If T is a Markov map with associated partition $\{A_i\}$ and $A_{i_0i_1i_2...i_{n-1}}$ an n-cylinder, i.e. $A_{i_0i_1i_2...i_{n-1}}:=A_{i_0}\cap T^{-1}A_{i_1}\cap T^{-2}A_{i_2}\cap ...\cap T^{-(n-1)}A_{i_{n-1}}.$
It should be true that $$\mu(A_{i_0i_1i_2...i_{n-1}})=\mu(A_{i_0})P_{i_0i_1}P_{i_1i_2}...P_{i_{n-2}i_{n-1}}.$$ Where $P_{ij}$ is the transition matrix associated to T. i.e. $$P_{ij}=\frac{\mu(T^{-1}A_j\cap A_i)}{\mu(A_i)}$$
This would be a necessary part of showing metric conjugacy between the Markov map and the associated subshift of finite type with associated so-called "Markov measure" defined exactly as above.
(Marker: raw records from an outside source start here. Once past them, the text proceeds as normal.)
DFT results

compound & space group & theory & net spin moment [μB per atom] \\
\hline
triclinic Li$_{3}$As$_{4}$O$_{12}$ & P$\bar{1}$ & r2SCAN+rVV10 & 0.0 \\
When indium copper iron selenide (InCuFe$_2$Se$_4$) (space group I$\bar{4}$2m) is calculated with r²SCAN, the lattice parameter a is 5.682 Å and the cell parameter along the c axis is 11.63 Å. Experimentally, it has a = 5.769, c = 11.495 Å (powder X-ray diffraction).
We ran evGW0@r2SCAN on the point defect v$_{Si}^{0}$ in beta-potassium silyl (40-site supercell) and found that its computed largest energy gap near the Fermi level is 3.705 eV and its computed highest occupied to lowest unoccupied eigenvalue gap is 3.705 eV.
When the (11$\bar{2}$0) surface plane of zirconium niobium gallium carbide (Zr$_3$NbGa$_2$C$_2$) (space group P3m1) (d$_{slab}$ = 8.1 Å) is calculated with HLE17, the density of electronic states g(E) within roughly 0.2 eV on either side of the Fermi level is 0.584 states/eV per atom.
When the point defect Si$_{Ge}^{0}$ in Ge$_2$Si$_2$TaW (space group P4/mmm) (relative to the pure elements, supercell of 24 atoms) is calculated with LDA (remark: doubtful: it includes the strain energy of another functional's geometry), the defect formation energy is -0.34 eV.
We ran PBEsol on the (100) surface plane of V$_8$Mo intermetallic (space group I4/mmm) (d$_{slab}$ = 4.5 Å) and found that its workfunction is 3.85 eV.
When a (001) film of Ti$_3$Ni intermetallic (thickness ~8 Å, Cu replacing the outermost Ni atoms) is calculated with HISS, the computed energy gap is 0.00 eV.
When Nb$_2$Co$_3$Cu intermetallic (space group Ama2) is calculated with r²SCAN, the formation energy is -0.05 eV per atom.
When the point defect v$_{Ba}^{0}$ in barium magnesium oxide (BaMgO$_2$) (space group P3$_1$21) (relative to the pure elements, supercell of 36 atoms) is calculated with SevenNet-l3i5 (machine-learned potential), the defect formation energy is 6.23 eV.
We ran LDA on the point defect O$_{Cl}$ in AsClHg$_3$S$_4$ (space group P6$_3$mc) (substitution level 1/4) and found that its total spin moment per cell is 1 Bohr magnetons and its largest single-site spin moment (m$_{max}$) is 0.244 Bohr magnetons.
When the (100) surface plane of thallium copper fluoride (TlCuF$_3$) (space group I4/mcm) (d$_{slab}$ = 11.9 Å) is calculated with r²SCAN, the mean nearest-neighbor separation is 2.062 Å, the distance between the top and bottom atomic planes of the slab is 11.32 Å and the minimum interatomic distance is 1.812 Å.
We ran r2SCAN-L on the point defect Ru$_{V}^{0}$ (next to 2 Ru and 6 V) in V$_7$Ru intermetallic (space group Im$\bar{3}$m) (32-site supercell) and found that its density of electronic states g(E) within roughly 0.4 eV on either side of the Fermi level is 1.231 states/eV per atom.
We ran optB88-vdW on the (10-10) surface of Ti2NbAl3 (space group P-3m1) (7.8 Å film) and found that its workfunction is 3.84 eV.
We ran rVV10 on zirconium tantalum selenide (Zr$_2$TaSe$_6$) (space group R$\bar{3}$) and found that its second-order elastic constant C$_{44}$ is 13.07 GPa and its Hill-averaged Poisson ratio is 0.238.
When Ba4BO7 (space group P1) (middle pair) is calculated with r²SCAN, the minimum distance between the two boron atoms is 3.404 Å.
We ran r²SCAN on the (010) surface of Pb4O2SBr2 (space group C2/m) (8.1 Å film) and found that its electron affinity (EA) is 2.87 eV.
When the point defect Cu$_{Ni}$ in strontium nickel fluoride (SrNi$_2$F$_6$) (space group P$\bar{3}$1m) (substitution level 1/6) is calculated with HLE17, the total spin moment per cell is 11 Bohr magnetons and the largest single-site spin moment (m$_{max}$) is 1.715 Bohr magnetons.
When Sc4Ga3Ge (space group Pmm2) is calculated with HSEsol, the density of electronic states g(E) within roughly 0.4 eV on either side of the Fermi level is 0.546 states/eV per atom.
When the point defect Ag$_{Fe}$ in ClFeLiMoO$_4$ (space group P2$_1$/m) (substitution level 1/4) is calculated with r2SCAN+rVV10, the total spin moment per cell is 13 Bohr magnetons and the largest single-site spin moment (m$_{max}$) is 3.747 Bohr magnetons.
We ran TM on Cl substituting for O (site 2 of 6) in NbTi3O8 (space group Pmm2) (1 in 16) and found that its density of electronic states g(E) within roughly 0.4 eV on either side of the Fermi level is 0.409 states/eV per atom.
We ran PBEsol on half-Heusler MnNiSb (space group F$\bar{4}$3m) and found that its density of electronic states g(E) within roughly 0.4 eV on either side of the Fermi level is 0.304 states/eV per atom, its spin polarisation in the vicinity of the Fermi level is 66.58 % and its largest single-site spin moment (m$_{max}$) is 3.617 Bohr magnetons. Experiment gives MnNiSb (F-43m) an ordered moment of 3.85 μB (for Mn, XMCD sum rules).
We ran vdW-DF3-opt2 on the point defect v$_{Rh}^{0}$ in Ge$_2$RhSiSr (space group I4mm) (45-site supercell) and found that its density of electronic states g(E) within roughly 0.4 eV on either side of the Fermi level is 0.364 states/eV per atom.
When the (100) surface of alpha-cristobalite GeO2 (space group P41212) (12.5 Å film) is calculated with LDA (remark: doubtful: it includes the strain energy of another functional's geometry), the surface energy γ is 0.46 J/m^2.
When the point defect v$_{Zn}^{0}$ (next to 8 Au and 4 Zn) in NbAu$_2$Zn$_3$ intermetallic (space group P4/mmm) (relative to the pure elements, supercell of 24 atoms) is calculated with r2SCAN+SOC, the defect formation energy is 0.61 eV.
We ran r2SCAN+rVV10 on the point defect v$_{La}^{0}$ in barium lanthanum iron sulfide (BaLa$_2$FeS$_5$) (space group I4/mcm) (relative to the pure elements, supercell of 36 atoms) and found that its defect formation energy is 5.75 eV.
When Ga substituting for B in W3B2 (space group P4/mbm) (1 in 12) is calculated with HSE06, the energy of substitution is 2.62 eV.
When Hf2TaS3Se3 (space group R3) is calculated with r2SCAN+rVV10 (remark: doubtful: it includes the strain energy of another functional's geometry), the formation energy is -1.47 eV per atom.
We ran r²SCAN on AlC$_2$KO$_6$ (space group R$\bar{3}$) and found that its lattice parameter a is 4.702 Å and its cell parameter along the c axis is 17.84 Å.
When the (100) surface plane of ScNi$_2$Al$_2$ intermetallic (space group P4/nmm) (d$_{slab}$ = 3.8 Å) is calculated with r²SCAN, the surface energy γ is 1.57 J/m^2.
We ran WC on a neutral N interstitial in Ca5InSi2 (space group Fmmm) (32-atom cell) and found that its density of electronic states g(E) within roughly 0.4 eV on either side of the Fermi level is 0.558 states/eV per atom.
We ran evGW0@r2SCAN on ordered MgMnTe$_{0.5}$Se$_{1.5}$ (space group Fmm2) (remark: not the ground state) and found that its computed energy gap is 2.63 eV.
We ran mBEEF on a neutral Ga-on-Al antisite in Y8GaAl2 (space group P-1) (33-atom cell) and found that its density of electronic states g(E) within roughly 0.4 eV on either side of the Fermi level is 0.962 states/eV per atom.
When Y$_3$UBi$_4$ intermetallic (space group Pm$\bar{3}$m) is calculated with PBEsol, the mass density is 9.157 g/cc, the mean nearest-neighbor separation is 3.121 Å, the lattice parameter a is 6.241 Å, the mean U–neighbor distance (6 nearest neighbors) is 3.121 Å and the mean Y–neighbor distance (6 nearest neighbors) is 3.121 Å.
DFT results

Q: What does optPBE-vdW give for SrCoPdO6 (P-31m) (+2% uniaxial strain along [0001]) (remark: doubtful: a missing or small moment may come from starting with too little spin, or none)?
A: The density of states N(E) averaged over approximately EF ± 0.4 eV is 0.697 states/eV per atom and the electron spin polarization in an energy window around EF is -21.06 %.

Task: estimate the DFT-PBEsol result for NbRu2 (P63/mmc).
Answer: density of states N(E) averaged over approximately EF ± 0.4 eV 1.008 states/eV per atom

Q: What does DFT (r2SCAN) give for CeWO4 (C2/c)?
A: The density of states N(E) averaged over approximately EF ± 0.4 eV is 0.448 states/eV per atom, the electron spin polarization in an energy window around EF is -19.96 % and the largest on-site spin moment is 0.769 Bohr magnetons.

Task: estimate the GAM result for GeIn2S2Te2 (Pmm2) (at 0.5 GPa).
Answer: density of states N(E) averaged over approximately EF ± 0.4 eV 0.290 states/eV per atom

Q: What does DFT-PBEsol give for Ca3Mn2CoRu3Sb6 (F222) (remark: doubtful)?
A: The density of states N(E) averaged over approximately EF ± 0.4 eV is 0.674 states/eV per atom, the electron spin polarization in an energy window around EF is -12.22 % and the largest on-site spin moment is 2.793 Bohr magnetons.

Task: estimate the rVV10 result for NbCo2 (P63/mmc) (+1.6% biaxial strain in the (0001) plane, other dimensions held).
Answer: density of states N(E) averaged over approximately EF ± 0.4 eV 1.513 states/eV per atom, electron spin polarization in an energy window around EF -6.82 % and largest on-site spin moment 0.717 Bohr magnetons

Task: estimate the vdW-DF2 result for BaCaIn2Bi4 (Imma) (on the lattice of BaCaMg2Bi4) (remark: doubtful).
Answer: density of states N(E) averaged over approximately EF ± 0.4 eV 0.606 states/eV per atom

Q: What does hybrid DFT (HSE06) give for TiMoSeTe3 (P-6m2) (on the lattice of NbMoSeTe3)?
A: The density of states N(E) averaged over approximately EF ± 0.4 eV is 0.254 states/eV per atom.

Is there a simple induction proof of this? Do we need that $\mu$ is $T$-invariant? The base case (and the 1-cylinder case) is clear, and I have tried to use some total probability type arguments, but something is eluding me and I have a sneaking suspicion that I'm missing something silly.